For model year 2014, as in the two years prior, the auto industry met greenhouse gas emissions requirements with room to spare. The figure below compares the average emissions required (orange) under the standards with the average emissions achieved (blue), which are lower (better) by a good margin. There’ve been many assertions that growing sales of larger vehicles spell trouble for the increasingly stringent fuel economy and emissions requirements, but these claims ignore the fact that the standards adjust automatically to changes in the market by allowing larger vehicles to consume more fuel and emit more climate-warming gases. Manufacturers won’t have a harder time complying with the standards if they sell bigger vehicles – unless their vehicles are inefficient for their size and type.   

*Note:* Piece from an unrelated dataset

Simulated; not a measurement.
{"formula": "AgGaTe2", "space_group": "I-42d", "property": "sound speeds, the Debye temperature, and rough estimates of the thermal conductivity", "method": {"name": "Christoffel's equation for sound, starting from the crystal as relaxed in revPBE", "program": "dft", "run_in": "revPBE", "by_quantity": ["Debye temperature, longitudinal speed of sound, transverse speed of sound: revPBE, from the elastic constants"], "in_general": "The elastic constants, from strained cells in the ground state's own method, give the speeds and the Debye temperature. Cahill's model gives the conductivity of a glass, and Slack's formula a rough one for the crystal, with no scattering calculated and the anharmonicity guessed from Poisson's ratio. In our test on 51 measured crystals, with r²SCAN's elastic constants, Slack's was typically off by a factor of 2.6, either way. The ground state's own program gives the stresses. Our own scripts fit the elastic constants to them, and apply the published formulas."}, "values": {"longitudinal_sound_speed_of_a_polycrystal_in_km/s": 3.23, "shear_sound_speed_of_a_polycrystal_in_km/s": 1.71, "Debye_mean_of_the_sound_speeds_in_km/s": 1.89, "highest_sound_speed_in_any_direction_in_km/s": 3.44, "lowest_sound_speed_in_any_direction_in_km/s": 1.34, "acoustic_impedance_of_a_polycrystal_in_MRayl": 17.8, "Debye_temperature_from_the_elastic_constants_in_K": 176, "least_lattice_thermal_conductivity_at_300_K_by_Cahill's_model_in_W/(m_K)": 0.35, "lattice_thermal_conductivity_at_300_K_by_Slack's_formula_in_W/(m_K)": 1.5}, "structure": {"cell": {"a": 6.483, "c": 12.424}, "sites": [["Ag", "4a", 0, 0, 0], ["Ga", "4b", 0, 0, 0.5], ["Te", "8d", 0.2683, 0.25, 0.125]], "relaxed_in": "revPBE", "starting_structure": "a measured one from the Crystallography Open Database"}, "notes_on_the_results": {"notes": ["Sound, from the elastic constants by the DFT code's revPBE: in a polycrystal 3.23 km/s lengthwise and 1.71 in shear, from a bulk modulus of 36.0 GPa, a shear modulus of 16.1 GPa and a density of 5.51 g/cm³. Its acoustic impedance is 17.8 MRayl.", "The three waves' speeds in km/s are 3.03, 1.99 and 1.98 along a; 2.95, 1.99 and 1.99 along c. Over all directions they range from 1.34 to 3.44.", "Debye temperature: 176 K, from a mean speed of 1.89 km/s, which is over the single crystal's directions and weights the slowest waves most.", "Cahill's model gives 0.35 W/(m K) at 300 K for the conductivity that its lattice would have as a glass, which is roughly the least that it could have.", "Slack's formula gives 1.5 W/(m K) at 300 K, for 8 atoms in the primitive cell and a Grüneisen parameter of 1.81, which is only guessed from Poisson's ratio, 0.31. No scattering of phonons was calculated."]}, "run_times": {"this_calculation": ["revPBE relaxation in a fixed cell for the elastic constants, 4 runs (8 atoms, 11×11×11 k-mesh, 5 steps): 68 s to 3.8 min each on 16 vCPUs, summing to 9.2 min."]}}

Average Light-Duty GHG Emissions: Achieved vs. Required

Source: Data from http://www3.epa.gov/otaq/climate/documents/420r15026.pdf, Table A4.

The not-so-good news

The Paris climate conference focused attention at the highest levels on reducing total GHG emissions globally. From that perspective, the gray line in the figure above, which shows average greenhouse gas emissions requirements as projected when the standards were adopted in 2010, highlights a challenge for the transportation sector. Required values (orange) for 2013-14 are less demanding than projected (gray), largely because the standards adjust to the size and type of vehicle sold. And the discrepancy between projected and actual requirements is increasing as sales of bigger vehicles grows. Average emissions (blue) remain lower than the rule’s projected requirements, but that advantage nearly vanished in model year 2014, and the trend is not encouraging.   

Moreover, that advantage disappears altogether if we take away the credits manufacturers receive for producing flex-fuel vehicles (FFVs) that can run on ethanol (E85). Those vehicles in fact run almost entirely on gasoline and hence deliver no real reductions in petroleum consumption or greenhouse gas emissions. Some manufacturers are relying heavily on those paper reductions in greenhouse gas emissions; without them, the gap between achieved values and the projected requirement disappears altogether in 2015.

The bottom line

EPA and the National Highway Traffic Safety Administration have embarked on a mandatory “midterm review” of the fuel economy and GHG emissions standards in place out to 2025. The recent data indicate that the program should pass muster from a technological and structural perspective: it’s working well and driving technology improvements at a manageable clip—the  industry is both complying and thriving. At the same time, the trend is towards a shortfall in what we ultimately need in the coming years: dramatic, absolute reduction in greenhouse gas emissions and fuel consumption. Long-term priorities dictate that, in the midterm review, the agencies take a hard look at current advances in vehicle technologies and see whether more can be done to ensure absolute efficiency gains at a robust rate, even in the face of market shifts towards larger vehicles.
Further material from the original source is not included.